Task to carry out:
Scan the records below for the line with "tetragonal ordered Rb0.25Na0.75Li3SiO4" and the line with "monoclinic Rb5GdMo4O16 &". Repeat those two lines and every line between them exactly, and nothing else.

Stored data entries
+-------+

compound & space group & case & functional & remark & result & experiment \\
\hline
(10-14)-oriented rhombohedral PbSnTe2 surface & R-3m & - & r²SCAN+rVV10 & - & ionization potential 4.44 eV & - \\
KScSe4 & P4/nbm & (001) surface & r²SCAN+rVV10 & may be polar & surface energy 0.87 J/m2 & - \\
monoclinic Sc2Zr & C2/m & - & r2SCAN meta-GGA & - & shear modulus 42 GPa; Young's modulus 104 GPa & - \\
(10-13)-oriented hexagonal Ti2CSb surface & P63/mmc & - & DFT (PBEsol) & - & surface energy 1.60 J/m2 & - \\
Bi24Ga7BO48 & Cm & - & r²SCANh & - & calculated band gap 3.52 eV & - \\
tetragonal ordered Rb0.25Na0.75Li3SiO4 & I4/m & - & DD-r²SCANH with spin-orbit coupling & - & excess of the least direct gap over the band gap by DD-r2SCANH 0.10 eV & - \\
monoclinic Rb5GdMo4O16 & P2/m & - & r²SCAN+U & - & energy of a vacancy of O in a face 4.40 eV & - \\
orthorhombic YSbSe3 & Pnma & - & r²SCAN+rVV10 & - & density 5.21 g/cm³; energy above competing phases 29 meV/atom; cohesive energy 4.26 eV/atom & - \\
monoclinic CaCuGa & C2/m & - & r2SCAN meta-GGA & - & calculated band gap 0.00 eV & - \\
hexagonal LaMg3Ag2 & P6/mmm & - & r²SCAN+rVV10 & - & formation energy -0.21 eV/atom & - \\
2H-SiC & P63mc & Cr on Si's site & the study of a defect (r²SCAN, against HSE06's band edges) & - & defect's formation energy in mid-gap, under the growth that favours it 1.70 eV & - \\
cubic Ta3W5 & Im-3m & copper dissolved at low concentration & r2SCAN meta-GGA & - & heat of solution of Cu 1.24 eV; heat of solution of Cu at saturation 1.24 eV; change of volume by one atom of Cu -2.1 Å³; excess of the heat at saturation over that from the element 0.00 eV & - \\
rock salt LaP & Fm-3m & - & r2SCAN meta-GGA & - & density 5.04 g/cm³; energy above competing phases -235 meV/atom; cohesive energy 5.48 eV/atom & density 5.18 g/cm³ (cubic, theoretical density), cohesive energy 1050 kJ/mol (heats of formation) \\
Sr3Ni2In3 & C2/m & - & r2SCAN meta-GGA & - & density 5.54 g/cm³; energy above competing phases 42 meV/atom; cohesive energy 3.11 eV/atom; states at Fermi level 0.48 per eV per atom & - \\
monoclinic Cu2Nb8O21 & C2/m & - & r2SCAN meta-GGA & - & shear modulus 87 GPa; Young's modulus 231 GPa & - \\
rhombohedral RbScS2 & R-3m & - & HSE06 hybrid DFT & - & calculated band gap 2.76 eV & - \\
trigonal Pt2InSe3 & P-3m1 & - & r2SCAN meta-GGA & - & volume 21.7 Å³/atom & - \\
Ca2Au3Ga5 & Ibam & (101) surface & r2SCAN meta-GGA & - & adsorption energy of whole H2O in r2SCAN -0.80 eV & - \\
(100)-oriented tetragonal Mn3Co4Ge surface & I4/mmm & - & r2SCAN meta-GGA & - & work function 4.45 eV & - \\
YCu2Ga3 & C2/m & (100) surface & r²SCAN+rVV10 & - & surface energy 1.53 J/m2 & - \\
Cu6Sn5 & C2/c & - & r2SCAN meta-GGA & - & shear modulus 44 GPa; Young's modulus 113 GPa & shear modulus 32.68 GPa (293 K, from Young's modulus and Poisson's ratio measured in compression), Young's modulus 112.3 GPa (η, monoclinic) \\
cubic ordered GaSb0.25As0.75 & P-43m & - & r²SCAN+rVV10 & - & shear modulus 43 GPa; Young's modulus 107 GPa & - \\
Cu4SnP10 & R3m & - & the study of doping limits (r²SCAN+rVV10, against HSE06's band edges) & - & n-type doping limit below the conduction-band bottom -0.71 eV & - \\
Y4Ga2O & I4/mmm & (101) surface & r²SCAN+rVV10 & - & surface energy 1.26 J/m2 & - \\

+-------+

Task answer:
tetragonal ordered Rb0.25Na0.75Li3SiO4 & I4/m & - & DD-r²SCANH with spin-orbit coupling & - & excess of the least direct gap over the band gap by DD-r2SCANH 0.10 eV & - \\
monoclinic Rb5GdMo4O16 & P2/m & - & r²SCAN+U & - & energy of a vacancy of O in a face 4.40 eV & - \\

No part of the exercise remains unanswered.